Letters To The Editor


March 23, 2007

Treat mentally ill before crisis strikes

In the tragic case of Ryan Lee Meyers, public outrage is focused on the police ("A stunning omission," editorial, March 21).

But cries for reform rarely turn to Maryland's real problem - an archaic state law that keeps some mentally ill people from getting help until they, like Mr. Meyers, become a danger to themselves or others.

Maryland actually requires someone with a severe mental illness to be dangerous before he or she can be involuntarily committed.

That means family members have no choice but to sit back and watch someone they love get sicker and sicker until they feel their lives are threatened.

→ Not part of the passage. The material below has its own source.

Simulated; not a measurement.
{"formula": "SiSe2", "space_group": "I-42d", "property": "point defect", "of": {"defect": "F on Se's site"}, "method": {"name": "r²SCAN+rVV10 supercell at one k-point, searched from several starting structures in PBEsol, corrected for its size, and set against HSE06's band edges", "program": "VASP 6.6.1, with our DFT code for the band edges and the permittivity, and pydefect 0.10.1 for the correction"}, "notes": ["Charges from +1 to −1 were calculated, in a supercell of 48 atoms whose images lie 11.6 Å apart. There, at one mean-value k-point, away from Γ, VASP relaxed twelve defect structures with PBEsol, and then, with r²SCAN+rVV10, the best at each charge that the defect held. A relaxation stops, often at its first step in the second functional, once it is predicted to gain under 4 meV more in the first or 8 meV in the second, and that gain is counted. One that runs out of steps may have up to 50 meV left. The size correction (after Kumagai and Oba) uses a static permittivity of 7.8 to 8.6 by axis.", "F₂ is taken as no richer than at 1000 K and 1 bar, and all else is at 0 K.", "The remaining notes are on the crystal's structure and ground state.", "The gap in r²SCAN+rVV10 is typically 20 to 30% too narrow, by our tests."], "caution": "Some of these results are doubtful; see the notes after them.", "values": {"host_band_gap_eV": 3.27, "stable_charges": [1, 0, -1], "transition_levels": [{"charges": "+1/0", "above_valence_band_eV": 1.38, "below_conduction_band_eV": 1.89}, {"charges": "0/-1", "above_valence_band_eV": 1.94, "below_conduction_band_eV": 1.33}], "formation_energy_with_fermi_level_at_valence_band_top_eV": {"+1": 0.27, "0": 1.65, "-1": 3.6}, "formation_energy_with_fermi_level_in_mid_gap_eV": 1.65, "growth_for_these_energies": {"favours_the_defect": "most", "chemical_potentials_from_elements_at_0_K_eV": {"F": -4.25, "Se": -0.75}, "in_equilibrium_with": ["elemental Si", "solid SiF₄ from the Materials Project"]}, "unpaired_electrons": {"+1": 0, "0": 1, "-1": 0}, "capture_of_a_carrier": {"charge_before": 1, "captures": "electron", "zero_phonon_line_eV": 1.89, "relaxation_energy_eV": 0.78, "mean_phonon_energy_meV": 20, "huang_rhys_factor": 38.4, "classical_barrier_to_nonradiative_capture_eV": 0.4, "emission_peak_if_radiative_eV": 1.11, "emission_width_at_300_K_eV": 0.49}}, "structure": {"cell": {"a": 5.784, "c": 9.17}, "sites": [["Si", "4a", 0, 0, 0], ["Se", "8d", 0.2334, 0.25, 0.125]], "relaxed_in": "r²SCAN+rVV10", "starting_structure": "a calculated one from the Alexandria database"}, "ground_state": {"method": "r²SCAN+rVV10", "program": "our DFT code", "energy_above_hull_meV_per_atom": 0, "magnetic_order": "none"}, "notes_on_the_results": {"notes": ["Aligned by the mean electrostatic potential, HSE06's valence-band top lies 0.31 eV below r²SCAN+rVV10's, and its conduction-band bottom 0.22 eV above r²SCAN+rVV10's, whose gap is 2.74 eV with the supercell's settings. Unless it is said below, a deep level stays put while those edges move, so its depth changes by that edge's shift.", "At a charge of +1, it has 1 Si at 1.61 Å, where Se had 2 Si at 2.29 Å (of which 1 Si is now 3.89 Å away), and lies 0.7 Å off the site, and one Si atom has moved 1.3 Å away from the defect's site. At a charge of 0, with one unpaired electron and 49% of the atoms' spin on one Si, it has 1 Si at 1.62 Å, where Se had 2 Si at 2.29 Å (of which 1 Si is now 2.89 Å away), and lies 0.9 Å off the site. At a charge of −1, it has 1 Si at 1.61 Å, where Se had 2 Si at 2.29 Å (of which 1 Si is now 2.91 Å away), and lies 1.1 Å off the site.", "At a charge of +1 the defect can capture an electron from the conduction-band bottom, which frees 1.89 eV. The atoms then move, by 11.1 amu^½ Å in mass-weighted distance, and give 0.78 eV to phonons, so the emission peaks at 1.11 eV. Of that relaxation, 0.06 eV is the correction for the cell's size, mostly for the ions' polarisation beyond it. The motion and its forces are only those within the cell. By the forces that set off that motion, the phonons' mean energy is 20 meV, and so the Huang–Rhys factor is 38. That makes the band 0.30 eV wide at half its height in the cold, and 0.49 eV at 300 K. The two states' parabolas cross 0.40 eV up, which is the classical barrier to capture without light. Any error in HSE06's gap passes into these energies. Stiff modes rule the phonons' mean energy, so the Huang–Rhys factor is a lower bound. In our tests in GaN, this method's emission peaks were 0.15 to 0.9 eV too low.", "Only the nearest neighbours are listed, so longer bonds may be left out. HSE06 often makes so wide a gap too narrow, by a few tenths of an eV or, in the widest, by over 2 eV, so levels may lie further from one edge or both than is given, and one just inside the true gap may be missed. The edges' error also passes into the formation energies of charged states, and of those with a shallow or localised carrier.", "Another form of this crystal is 4 meV per atom lower, so this one may be unstable to a distortion that this supercell can't hold."], "on_the_method": {"known_error": "Twenty donors' levels were 0.15 eV from measured ones on average, but the seven deeper than 0.1 eV were 0.4 off and the worst 1.4; formation energies were 0.5 eV off for Schottky and Frenkel pairs, nearly all in halides, and a like calculation of neutral oxygen vacancies was 0.8 eV off."}}, "run_times": {"this_property": ["Our DFT code, r²SCAN single point, 2 runs (6 atoms): 6 s (75 k-points) and 8 s (245 k-points) on 4 vCPUs (AMD EPYC).", "Our DFT code, r²SCAN single point with band energies, 3 runs (6 atoms, 75 k-points): from 7 s (bands at 17 k-points) to 12 s (bands at 60 k-points) on 4 vCPUs (AMD EPYC), summing to 27 s.", "Our DFT code, HSE06 single point with band energies (6 atoms, 75 k-points, bands at 4 k-points): 46 s on 16 vCPUs (Intel Xeon).", "Our DFT code, r²SCAN single point with band energies (6 atoms, 5×5×5 k-mesh, bands at 4 k-points): 12 s on 4 vCPUs (Intel Xeon).", "Our DFT code, r²SCAN DFPT Γ-point phonons, permittivity and Born charges with their ground state (6 atoms, 5×5×5 k-mesh, further k-points of its own for the field's response): 9 s on 16 vCPUs (AMD EPYC).", "pydefect, finite-size charge corrections, 11 runs: 2 to 3 s each on 4 vCPUs (AMD EPYC), summing to 24 s.", "Its runs, timed or not, include those on the perfect crystal, and any on an element, but not those behind its hull of competing phases."]}}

Given that ridiculous standard, nobody should be surprised when such situations eventually become law enforcement problems.

You can argue about whether officers effectively use tools such as stun guns, crisis teams or mental health training. But the fact remains that officers wouldn't need these tools if the mental health system could help someone before he or she sinks into crisis.

People with severe untreated mental illnesses deserve intervention - by mental health professionals - when their doctors and families see that they are severely deteriorating, and long before they pick up a bat and swing it at their parents.

So who is to blame for the Ryan Meyers tragedy?

Let's start with the laws that put officers in these untenable situations.

Mary Zdanowicz

Arlington, Va.

The writer is executive director of the Treatment Advocacy Center, a national nonprofit group that works for timely treatment for the mentally ill.

Shutting old prison will add to safety

I applaud and give accolades to Gov. Martin O'Malley for the swift and complete closure of the House of Correction in Jessup ("Finally, Md. closes prison," March 21).

As a longtime challenger of the antiquated facility, I am relieved that our governor has taken this major step to clean up our troubled prison system.

Anne Arundel County has long been host to some of the state's most violent criminals at the House of Correction.

For years, my office and the taxpayers of this county have suffered the costs associated with prosecuting those inmates who commit additional crimes while imprisoned - a situation that was routine at Jessup.

The facility was ripe for assaults and murders. I should know, as my office has had to prosecute several such crimes year after year.

With last year's murder of Corrections Officer David Mc- Guinn and the more recent assault on another officer ("Inmate stabs guard," March 3), an inside view of the bedlam at the Jessup prison came to the forefront.

Public Safety Secretary Gary D. Maynard saw this situation and acted swiftly. His wisdom and fervor are welcome here in Maryland.

This crucial move by Mr. Maynard and Mr. O'Malley will make our correctional guards safer and our prison system tighter and allow for a much closer look at our prison system.

Frank R. Weathersbee


The writer is state's attorney for Anne Arundel County.

Mayor must offer better solutions

Mayor Sheila Dixon continues to offer no solutions to the city's problems.

As a citizen of Northeast Baltimore, I can increasingly hear gunshots in my neighborhood and watch drug dealers openly solicit along Harford Road.

Yet the only type of police strategy Ms. Dixon has mentioned is "community policing" or officers "walking the beat" ("Dixon hears call for foot patrols," March 20).

This does not address organized drug-dealing or people shooting from cars speeding down neighborhood streets.

I think Ms. Dixon is out of touch. She needs to address real issues with real plans.

For instance, Ms. Dixon states that trash is a high priority. Then she says she plans to hire a few inspectors and come up with a slogan ("Getting city to pick it up," March 13).

The citizens of Baltimore deserve more.

Kimberly D. Lane


Cops on the beat keep streets safer

Foot patrols are the first positive suggestion concerning policing I've heard in the decades since we made the wrongheaded decision to remove foot patrols from our streets in favor of officers speeding about town in cars and causing accidents ("Dixon hears call for foot patrols," March 20).

Having grown up on the mean streets of Waverly during the segregation years of 1957 to 1962, I saw firsthand how the system of police officers on the beat worked.

They knew all the people on their beat, especially the young troublemakers. Indeed, when something happened, they were often at the young people's homes talking with their parents before the miscreants arrived there.

The decision to put the police in cars was made to give them flexibility, numbers and speed in terms of ready response.

As a former military police machine-gunner who served under enemy fire in Vietnam, I am not unmindful of these virtues. Still, I have come to the conclusion that our streets were safer with foot patrols than they have been without them.